Case Settings

General Settings

The “General Settings” page allows you to tune some settings like hits per page, enable comments, datechanger, etc.

  • Use first folder as Facet or Custodian name?

    This feature is especially useful for eDiscovery investigations. Enabling this option allows you to place data items that belong to a custodian in a separate folder. INDICA will recognise this folder as a custodian and adds filtering capabilities on custodian in the facet bar.

  • Enable OCR?

    Toggling this setting will enable/disable the Optical Character Recognition processing. Disabling this setting will result in a higher indexing speed, but it will not fully index the content of scanned documents. The index will be incomplete as it will not contain the content of non-text based data items.

    Tip

    It is possible to process OCR data on a later moment.

  • Pre-create document views?

    This option allows you to pre-create document views. This will result in nicer document previews and faster loading times.

  • Only index email meta data?

    When this option is enabled, only the metadata of emails is processed. The email content will not be included in the index.

  • Use nice document viewer?

    Enabling this option allows you to preview documents in a nicer document previewer.

  • Disable this option to remove ACL from shares

    When this option is disabled, the Access Control Lists of shares will not be taken into account when indexing. This means that all INDICA users can see all indexed documents, regardless of Whether or not they can see the documents on the source.

  • Enable NLP library?

    When this option is enabled, INDICA will use it’s NLP algorithm to extract NLP keywords from documents.

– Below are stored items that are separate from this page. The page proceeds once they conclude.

the NaCl(100)/YInO3(11-20) heterointerface was studied in ML-r²SCAN+rVV10 with HSE06 band edges, where its band offset VBM(NaCl) − VBM(YInO3) equals -1.04 eV. the PtGe(001)/RbO(011) interface was studied in ML-r²SCAN+rVV10 (remark: this method failed a lab check), where its work of separation equals 0.48 J m-2.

hexagonal Y5Si3 [P63/mcm, #193], (11-22) surface plane by ML-RPBE => adsorption energy of N by RPBE -2.13 eV
monoclinic Ti2Nb4VN4 [Cm, #8], (31-3) surface plane by an ML model of the study of adsorption in HSE06 (starting from r²SCAN's structures) => adsorption energy of H by HSE06 -1.15 eV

| Compound | Symmetry | Case | Method | Energy to exchange two nearby atoms [eV] |
|---|---|---|---|---|
| monoclinic Ga2MgBa2 | C2/m, no. 12 | (Ga_Ba + Ba_Ga) defect complex, charge: 0 | ML-r2SCAN | 2.36 |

  • How many hits should be shown per page?

    Number of hits per page. Can be changed to “Show None” to allow metadata investigations.

  • Enable Downloads?

    Whether or not downloading of documents from the user interface is allowed.

  • Enable Comments?

    Whether or not the “Comments” section in the previewer will be shown. This allows users to attach comments to documents.

  • Enable Stemming?

    When Stemming is enabled, the indexer will trim down verbs to their stem for indexing.

  • Enable datechanger?

    Datechanger enables the user to alter the date of a document. This is especially useful when a document is scanned in from paper. The file creation date will not necessarily reflect the original (paper) document date. The datechanger can change the document date in the index.

Display Settings

Facet Settings

Facet Settings allows you to manage and create filtering capabilities in the INDICA front-end.

This overview shows the list of currently active filters (facets) in the front-end. From here, it’s posible to:

  • Add facets

    Type in a facet key in the top bar (“Enter facet key”), then click the “Add” button. A new facet will be created. The facet keys are based on the fields in the index. For help with selecting the correct field, contact INDICA support.

  • Re-order facets

    Re-ordering facets is possible by dragging the icon with the four horizontal lines. Changing the order of the facets will be reflected on the front-end.

  • Delete facets

    Click the “X” icon on the right to remove a facet. It can always be re-added if needed.

  • Edit facets

    It is possible to change some characteristics of a facet. You can change the name of the facet, if it will be expanded by default, and if the facet should be hidden or not.

  • Reset facets to default

    When needed, the facets can be reset to the default setup by clicking the “Reset to default” button.

Changes in the facet settings will be presented to the end user as such:

Result list Settings

The following option can be changed on this page:

  • Allow user to toggle between list and table style

    When enabled, a button will appear on the search page that allows the user to switch between list-style results and table-style results. The table-style results can be used for a custom overview of query results, as the displayed information can be chosen by the user. This feature is very powerful, but less easy to use.

Example of list-style preview:

Example of table-style preview:

Detail View Settings

This panel allows you to change the following options:

  • Show Tagging?

    This option enables and disables the options to tag documents in the front-end. It is not possible to alter tags when this option is disabled.

List Style Settings

These options allow for customizing the information in the list-style results.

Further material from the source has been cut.